Lighter boats surf and accelerate bringing the apparent wind forward and necessitating constant trim, or a funky trim compromise.
Driving was fun, even for many hours.

The most trouble I had was during hoist.
Twice the boat took a quartering sea, the autopilot reacted too slowly and we came up into the wind mid-hoist, the kite filled and took the halyard out of my hand, dumping the kite in the water.
One time as the spinnaker filled with water behind the boat like a giant drogue, I couldn't release the slip knot at the end of the sheet. As I reached for my knife the knot peeled off the end of the sheet releasing the load.
That was a close one!

Things can and will happen out there, but having a boat and skills you can trust will pay dividends.

12-07-2022, 02:27 PM
In 2018 I did have plenty of spinnakers but didn't use them. My setup was fairly simple. I had a twin foil, which allowed me to carry the #3 to leeward and the poled-out #2 to windward. The manufacturer had recommended against carrying two sails in their foil but I guess I must have forgotten about that.
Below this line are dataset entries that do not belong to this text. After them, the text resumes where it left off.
Neural-network predictions for possibly hypothetical materials (not simulated directly):

According to ML-r²SCAN+rVV10, monolayer HfSe2 on Ru(11-20) has an unrelaxed work of separation W_sep of 2.11 J m-2.

According to ML-r²SCAN+rVV10, monolayer InSe on Ag(110) has an unrelaxed work of separation W_sep of 0.62 J m-2.

According to ML-r²SCAN+rVV10, the TaN (100)–ML phosphorene interface has an unrelaxed work of separation W_sep of 2.99 J m-2.

At the ML-r²SCAN+rVV10 level, the Bi (0001)–ML MoSi2N4 interface shows an unrelaxed work of separation W_sep of 0.24 J m-2.

At the ML-r²SCAN+rVV10 level, monolayer ZrSe2 on Mg(0001) shows an unrelaxed work of separation W_sep of 0.76 J m-2.

At the ML-r²SCAN+rVV10 level, the Nb2CS2–ML WSi2N4 interface shows an unrelaxed work of separation W_sep of 0.34 J m-2.

At the ML-r²SCAN+rVV10 level, the ZrN (100)–ML GaS interface shows an unrelaxed work of separation W_sep of 1.45 J m-2.

According to ML-r²SCAN+rVV10, monolayer PdS2 on RhTe2 has an unrelaxed work of separation W_sep of 0.32 J m-2.

At the ML-r²SCAN+rVV10 level, the TiN (100)–ML HfSe2 interface shows an unrelaxed work of separation W_sep of 0.90 J m-2.

According to ML-r²SCAN+rVV10, the Td-MoTe2–ML Bi2Te3 interface has an unrelaxed work of separation W_sep of 0.25 J m-2.

At the ML-r²SCAN+rVV10 level, the TiS2–ML ZrSe3 interface shows an unrelaxed work of separation W_sep of 0.30 J m-2.

At the ML-r²SCAN+rVV10 level, monolayer BiOCl on Ti2CCl2 shows an unrelaxed work of separation W_sep of 0.22 J m-2.

According to ML-r²SCAN+rVV10, the WSi2 (110)–ML ZrS3 interface has an unrelaxed work of separation W_sep of 1.77 J m-2.

According to ML-r²SCAN+rVV10, monolayer MoTe2 on Pb(100) has an unrelaxed work of separation W_sep of 0.38 J m-2.

According to ML-r²SCAN+rVV10, the Bi (01-12)–ML BiOBr interface has an unrelaxed work of separation W_sep of 0.25 J m-2.

According to ML-r²SCAN+rVV10, the CoSi2 (111)–ML BiOI interface has an unrelaxed work of separation W_sep of 0.28 J m-2.

At the ML-r²SCAN+rVV10 level, the Cu (100)–ML antimonene interface shows an unrelaxed work of separation W_sep of 1.25 J m-2.

At the ML-r²SCAN+rVV10 level, monolayer PtSe2 on Tl(10-10) shows an unrelaxed work of separation W_sep of 0.53 J m-2.

At the ML-r²SCAN+rVV10 level, the NbSe2–ML BiOBr interface shows an unrelaxed work of separation W_sep of 0.23 J m-2.

According to ML-r²SCAN+rVV10, monolayer SnS on VTe2 has an unrelaxed work of separation W_sep of 0.35 J m-2.

At the ML-r²SCAN+rVV10 level, the TaN (100)–ML GaTe interface shows an unrelaxed work of separation W_sep of 1.34 J m-2.

According to ML-r²SCAN+rVV10, the AuIn2 (111)–ML WSi2N4 interface has an unrelaxed work of separation W_sep of 0.30 J m-2.

At the ML-r²SCAN+rVV10 level, the TiS2–ML WSSe (Se side down) interface shows an unrelaxed work of separation W_sep of 0.30 J m-2.

At the ML-r²SCAN+rVV10 level, the NbN (100)–ML WSi2N4 interface shows an unrelaxed work of separation W_sep of 0.57 J m-2.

Q: What does ML-HSE06 + spin-orbit coupling give for the interface of MgS with GaSb₀.₈₁₂₅As₀.₁₈₇₅ on InP(001) (remark: this method failed a lab check)?
A: The CBO (GaAs₀.₁₈₇₅Sb₀.₈₁₂₅ − MgS) is -0.44 eV.

Task: estimate the ML-r²SCAN+rVV10 result for the neutral point defect Vac(Lu) in CaLu₂ZrTe₆ (space group Fdd2) (Lu-rich chemical potentials).
Answer: defect formation enthalpy ΔH_f 5.77 eV

Q: What does ML-r²SCAN+rVV10 give for baddeleyite-structured HfO₂(001) with a TiN(001) overlayer (remark: this method failed a lab check)?
A: The work of interfacial separation per unit area is 1.40 J/m^2.

Task: estimate the ML-r²SCAN result for Mg17GeTe16Pb (space group P63mc).
Answer: ε_s 9.0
{"compound": "orthorhombic ZnMnSiO4", "space_group": "No. 62", "method": "ML-HSE06", "optical dielectric constant": 3.20}
{"compound": "Cs2RbNiF6", "space_group": "I4/mmm", "method": "ML-HSE06", "optical dielectric constant": 2.33}
{"compound": "monoclinic Zn2Si5O12", "space_group": "No. 3", "method": "ML-PBEsol+U", "optical dielectric constant": 2.58}
{"compound": "Fe2PbWO7", "space_group": "R-3", "method": "ML-r2SCAN", "electronic contribution to the dielectric constant from r2SCAN": 5.95}
{"compound": "hexagonal SbTa7O19", "space_group": "No. 188", "method": "ML-HSE06", "optical dielectric constant": 4.94}
{"compound": "tetragonal LaAgOS", "space_group": "No. 129", "method": "ML-HSE06", "optical dielectric constant": 5.84}
{"compound": "K3Na3GaSi8Pd", "space_group": "R3", "method": "ML-r2SCAN", "optical dielectric constant": 11.8}
{"compound": "cubic CsW2(NO2)F14", "space_group": "No. 205", "method": "ML-HSE06", "optical dielectric constant": 2.13}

{"formula": "Ca2Si", "sg": "Pnma", "case": "Al on Si's site, in the growth that favours it most", "xc": "ML-r2SCAN with HSE06 band edges", "remark": "further charges may be stable", "formation energy with Fermi level in mid gap [eV]": 0.5}
{"formula": "tetragonal indium gallium phosphide (InGaP2)", "sg": "I-42d", "case": "substitutional Si impurity at the Ga site (Si_Ga)", "xc": "ML-DD-RSH-CAM", "remark": "further charges may be stable", "transition level above valence band (+1/0) [eV]": 2.0}
{"formula": "monoclinic zinc vanadium oxide (ZnV2O6)", "sg": "C2/m", "case": "substitutional Rh impurity at the vanadium site (Rh_V)", "xc": "ML-DD-RSH-CAM", "remark": "further charges may be stable", "transition level above valence band (+1/0) [eV]": 1.4}
{"formula": "triclinic NiSbO3", "sg": "P1", "xc": "ML-HSE06 hybrid DFT", "electronic permittivity": 5.0}
{"formula": "orthorhombic chromium selenide (Cr2Se)", "sg": "Pnnm", "xc": "ML-r2SCAN meta-GGA", "estimated band gap [eV]": 0.0}
{"formula": "Ca2SnSbP", "sg": "R3m", "xc": "ML-r2SCAN+rVV10", "estimated band gap [eV]": 0.2}
{"formula": "trigonal Mg2U6Tc3Ni2O22", "sg": "P-3m1", "xc": "ML-r2SCAN+U", "hole mass [m_e]": 9}
{"formula": "amorphous Zn24Te76", "xc": "ML-r2SCAN+rVV10", "remark": "a learned potential made the glass", "formation energy [eV/atom]": -0.1}
{"formula": "cubic zirconium titanium silicide (ZrTiSi)", "sg": "P213", "xc": "ML-HSE06 hybrid DFT", "estimated band gap [eV]": 0.0}
{"formula": "Cu2SnSeS2", "sg": "Cc", "case": "(20-1) surface", "xc": "an ML model of the study of adsorption in HSE06 (starting from r2SCAN's structures)", "adsorption energy of O by HSE06 [eV]": 2.3}
{"formula": "orthorhombic La2Y4O6Te3", "sg": "Fmmm", "case": "(133) surface plane", "xc": "ML-r2SCAN+rVV10", "ionization energy [eV]": 4.0}
{"formula": "amorphous La64Y36 oxynitride with 14% N", "xc": "ML-r2SCAN meta-GGA", "remark": "a learned potential made the glass", "static dielectric constant": 25}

At the ML-r2SCAN+rVV10 level, amorphous In51Ga32Zn17 oxide (remark: a learned potential made the glass) shows a ρ of 6.2 g/cm3.
At the ML-r²SCAN level, TiFeB2O6 [C2/c, #15] (remark: without LO-TO splitting) shows a top zone-centre optical mode of 1169 cm⁻¹.
According to ML-r2SCAN+rVV10, CuPd(110) on In2O3(01−12) (corundum structure) (remark: this method failed a lab check) has an interface separation energy of 1.8 J/m^2.
At the ML model of a dielectric-dependent hybrid + spin-orbit coupling level, the β-Al1.25In0.25Ga0.5O3/β-Al0.75In0.25GaO3 interface grown on β-Ga2O3(−201) (remark: this method failed a lab check) shows a CBO (β-Al0.75In0.25GaO3 relative to β-Al1.25In0.25Ga0.5O3) of -0.3 eV.
At the ML-r²SCAN level, Na and Cu on each other's sites in NaCa2CuS3 [R3m] (charge: 0) shows a site-exchange energy for two neighboring atoms of 0.9 eV.
According to ML-r²SCAN, TcMn4C3 [P63/mmc, #194] has an elastic shear modulus of 132 GPa.
According to ML-r²SCAN, the (21-30) surface plane of Co3Zr [P63/mmc, #194] has a work function Φ of 4.0 eV.
According to ML-r2SCAN with HSE06 band edges, YS on In2AsP(001) (remark: this method failed a lab check) has an E_c − E_F at the interface of -0.1 eV.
{"compound": "rhombohedral Y8SiTe3S3", "space_group": "R-3m", "system": "(01-15) face", "method": "ML-r2SCAN+rVV10", "WF [eV]": 3.04}
{"compound": "triclinic C24H32O5", "space_group": "P1", "system": "B atom occupying a C lattice site, growth conditions giving the lowest defect formation energy", "method": "ML-r2SCAN+rVV10 with HSE06 band edges", "remark": "further charges may be stable", "defect formation energy with EF halfway between the VBM and CBM [eV]": 2.45}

More recently I have found that having 3 lines to control the pole (foreguy, topping lift, afterguy) allows me to first set the pole, pull the foot of the windward headsail through, then hoist it. Same works for takedown.

tiger beetle
12-07-2022, 10:40 PM
With a roller furling headsail foil setup it is nice to retain the roller furler/reefing functionality when flying twin headsails downwind - fly the entirety of both sails in light air, and progressively roll up the headsails when the wind builds beyond where you're comfortable. To make that work you will need the ability to either take down the normal upwind headsail and hoist two separate sails, or retain the normal upwind headsail and hoist a second sail adjacent to it. Normally a furler with two luff tape grooves won't work for hoisting a second sail in the second luff groove on its own halyard while retaining the furling/reefing function. Sounds like you've come up with a solution for that. Verify that the upper/lower blocks/plates won't damage the furler foils when the sail is rolled up.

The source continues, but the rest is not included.